Sofia District

Sofia District

 

an administrative and territorial unit in western Bulgaria. Area, 7,400 sq km. Population, 326,000 (1974). The administrative center is the city of Sofia, which administratively is not part of the district. The northern part of the district is occupied by part of the Stara Planina (Balkan Mountains), the south by the Rila Mountains, and the east by the Sredna Gora. The bulk of the population is concentrated in intermontane basins, of which the Sofia Basin is the largest. There are deposits of coal (mainly brown coal), complex ores, and copper ores.
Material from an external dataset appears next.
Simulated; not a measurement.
{"formula": "VGa", "space_group": "P2_1/m", "property": "orbital make-up of the electronic states", "method": {"name": "r²SCAN, with Löwdin's projections of the states", "program": "our DFT code", "known_error": "In our tests on 61 crystals, our DFT code and VASP agreed within 0.05 eV on a centre and 1 point on a share nine times in ten, but another choice of orbitals often changes a share by 10 to 60% of itself, and typically moves a centre by 0.1 eV, or by 0.3 for an early metal's d and 0.7 for a metal's p."}, "notes": ["Our DFT code projects the states on free atoms' orbitals, made orthogonal by Löwdin's method, and our own script averages over energy, so counts and shares are approximate.", "A shell's centre is the mean energy of the middle 80% of its filled states, over all its element's atoms, and its marks are the means around their 10% and 90% points. Its count includes its share of the bonds, so a formally empty shell has one too.", "Energies are from the Fermi level, and states are counted down to −17 eV. A shell may have gaps between its marks, so its centre is a mean and needn't be a level. Weight in a distant band can pull a mark far out, and the centre too.", "Densities of states are of both spins, and are converged to about 5%, except beside narrow peaks and in dips. Those at the Fermi level are averaged over about 0.1 eV, so beside a steep edge they take in its tail.", "The rest of the states lies in shells that aren't named, such as most elements' outer s, or in no orbital, as between the atoms. Most metals' empty p shells aren't projected on, so their neighbours' counts and shares take in part of that weight.", "The remaining notes are on the crystal's structure and ground state.", "r²SCAN can give a metal moments that are too large, or that the real one lacks, and can choose the wrong order.", "r²SCAN's large moments on V made several metals' volumes over 5% too large in our tests."], "values": {"filled_shells": {"V 3d": {"electrons_per_atom": 4.0, "centre_eV": -1.9, "lower_mark_eV": -4.3, "upper_mark_eV": -0.8}, "Ga 4s": {"electrons_per_atom": 1.1, "centre_eV": -7.57, "lower_mark_eV": -10.5, "upper_mark_eV": -3.7}, "Ga 4p": {"electrons_per_atom": 2.4, "centre_eV": -4.03, "lower_mark_eV": -8.5, "upper_mark_eV": -1.5}}, "states_at_the_fermi_level_per_eV_per_atom": 0.14, "mean_states_per_eV_per_atom_in_ranges_from_the_fermi_level": {"−1.5 to 0 eV": 0.65, "−0.3 to 0 eV": 0.08, "0 to 0.3 eV": 0.23, "0 to 1.5 eV": 0.86}, "shares_at_the_fermi_level_percent": {"V 3d": 66, "Ga 4p": 21, "Ga 4s": 7, "the rest": 7}, "states_at_the_fermi_level_per_eV_per_atom_of_its_element": {"V 3d": 0.18, "Ga 4s": 0.019, "Ga 4p": 0.058}}, "structure": {"cell": {"a": 2.731, "b": 4.441, "c": 4.759, "beta": 93.86}, "sites": [["V", "2e", 0.0808, 0.25, 0.3492], ["Ga", "2e", 0.5067, 0.25, 0.8374]], "relaxed_in": "r²SCAN", "starting_structure": "a calculated one from the Alexandria database"}, "ground_state": {"method": "r²SCAN", "program": "our DFT code", "energy_above_hull_meV_per_atom": 0, "magnetic_order": "antiferromagnetic"}, "notes_on_the_results": {"notes": ["Within 1.5 eV of the Fermi level the density of states, per eV and atom and averaged over about 0.1 eV, is highest (1.60) at the upper end of that range. Within 1.5 eV of the Fermi level it is lowest (0.072) at −0.15 eV."]}, "run_times": {"this_property": ["Our DFT code, r²SCAN single point with density of states (8 atoms, 448 k-points, 2,520-point k-mesh for the density of states, spin-polarised): 48 s on 16 vCPUs (Intel Xeon)."]}}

Sofia District has an industrial and agrarian economy; the ratio of the gross industrial output to the gross agricultural output was 43:57 in 1959 and 81:19 in 1973. The main branches of industry are nonferrous metallurgy (for example, a copper combine near Zlatitsa), the coal and chemical industries (concentrated in Kostinbrod and Kostenets), the forestry and textile industries (concentrated in Samokov and other cities), and the food-processing industry (concentrated in Svoge). Machine building is developing rapidly, including electrical engineering (especially in Botevgrad, Godech, and Slivnitsa). There is a cast iron plant in the city of Ikhtiman. Livestock raising accounts for more than one-half of the agricultural output, and meadows cover approximately one-fourth of the agricultural area. Sofia District has more cattle and produces more flax than any other district in Bulgaria. A tourist center, the district has several mountain health resorts, for example, in Borovets.